The specific student loan and mortgage proposals have further problems. Mian and Sufi propose reducing student loan indebtedness when unemployment increases. There is little reason to subsidize groups such as recently graduated engineers, who command high starting salaries and have just 5 percent unemployment. There is even less reason to encourage borrowing by students who are unlikely to earn a college premium on graduation. Undergraduates have a six-year bachelors degree graduation rate of just 59 percent, and noncompleting students have a 59 percent incidence of student loan delinquency or default. Even among recent graduates who have completed their bachelors’ degrees, 56 percent are unemployed or work at jobs that do not require a college degree. Graduate student loans have exploded despite tiny wage premiums that make many degrees little more than cash cows for universities. Under the authors’ proposal, students will have even less incentive to limit their debt — and higher education institutions will have even less incentive to limit tuition.
For home mortgages, Mian and Sufi propose reducing principal and payments when housing price indices drop, claiming that there are housing price indexes accurate down to the zip code level. But houses, even in a single zip code, are of multiple ages, sizes and quality. It took years to develop the data on repeat sales of the same houses that make the Case-Shiller index reliable — and Case-Shiller’s finest grained public indexes go down only to the metropolitan area level. Nor has economist Robert Shiller’s effort to promote housing index futures succeeded so far: as of July 3, the CME Group’s national S&P/Case-Shiller Home Price Index had all of 16 futures contracts outstanding.
The more complex the reconciliation of the actual market price with the index value, the more litigation: commercial shared appreciation mortgages generated substantial litigation when they were popular in the 1970s and 1980s.
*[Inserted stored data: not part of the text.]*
Simulation summary

Calculations on GeNbTi (P4/nmm) with r2SCAN meta-GGA yield a 300 K lattice-scattering resistivity in the basal plane of 16.97 micro-ohm cm, a c-axis electron-phonon resistivity at 300 K of 48.10 micro-ohm cm, an electron-phonon coupling strength λ of 0.320 and an electron mean free path λ (300 K) of 6.226 nm.

With EAM (force field), we obtain for CoNi2 (I4/mmm) (+0.5% (001) biaxial strain) (remark: without LO-TO splitting) an ω_max(Γ) of 263 cm⁻¹.

With r2SCAN+D4, we obtain for H2INa (P21/m) a V/N of 24.0 Å³ per atom.

With DFT (PBEsol), we obtain for Hf2InN (R3m) a room-temperature resistivity of 23.0 micro-ohm cm.

With PBEsol+DMFT, we obtain for K2O6RuTi (Amm2) a largest persistent d-electron local moment in the paramagnet of 0.301 μ_B, an instantaneous d-shell moment (maximum over sites) of 1.690 μ_B and a ratio of the quasiparticle effective mass to the band mass of 1.285.

With HSE06 hybrid DFT, we obtain for GdGe2LiPt (I-4m2) a density of states within about 0.2 eV of the Fermi energy of 0.280 states/eV per atom, a DOS spin polarization near EF of -11.76 % and a largest single-site spin moment (m_max) of 7.129 μ_B.

With PET-MAD-S 1.6 (machine-learned potential), we obtain for Mo3Ti5 (P4/mmm) a VRH shear modulus G of 21.35 GPa, an aggregate Young's modulus Y (VRH) of 60.88 GPa, an elastic stiffness c11 of 191.3 GPa, an elastic stiffness c12 of 137.9 GPa, an elastic stiffness c13 of 105.4 GPa and an elastic stiffness c33 of 162.1 GPa.

With DFT (PBEsol), we obtain for As2B4NP (Pm) a frequency of the lowest Γ-point optical mode (negative values denote imaginary frequencies) of 14.20 cm⁻¹.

Even without litigation over the amount of the writedown on sale, as of June 2013, it took an average 1,033 days to foreclose in New York and New Jersey, 907 days in Florida and 817 days in Illinois.
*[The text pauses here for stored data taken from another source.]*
First-principles data

| Formula | Space group | Theory | Energy required to release solid manganese [eV per Mn atom] |
|---|---|---|---|
| rhombohedral Mn5Rh4Pt | R-3m | r2SCAN | 0.81 |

Computed values

SrPbHf2O6 in P4/mmm | DFT-PBEsol | calculated band gap 3.2 eV
ordered PbSi0.5Ge1.5 in P3m1 | DFT (LDA) | calculated band gap 0.0 eV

With the loan principal reduced in a falling market and borrowers in control of the time of sale, borrowers will leverage up with even less concern for price than during the bubble, then strip the debt when the market falls. (Similar opportunism led to a prohibition on principal-stripping in Chapter 13 bankruptcy.) Nor will lenders be comforted by the authors’ proposal that, if prices go up, they get just 5 percent of the gain on sale, given that prices dropped by about a third nationally from peak to trough in the bust. (The authors offer student loan lenders no upside at all if the unemployment rate drops.)
The Soprano solution
Sufi’s University of Chicago colleague, Ronald Coase, won the 1991 Nobel Prize in Economics for demonstrating the importance of minimizing transaction costs. Coase recently died of natural causes at age 102, but given the authors’ treatment of his life’s work, it’s as if, Tony Soprano-style, they had smothered him with a pillow. Complex and opaque debt structures enable politicians and crony capitalists to disguise high leverage while spinning the predictable blowups as black swan events.
If a consumer debt hangover is hindering the economy, as Mian and Sufi plausibly argue, then the government should be encouraging writedowns in exchange for the elimination of future guarantees and other hidden debt subsidies. Borrowers and lenders, not taxpayers, should bear the risk.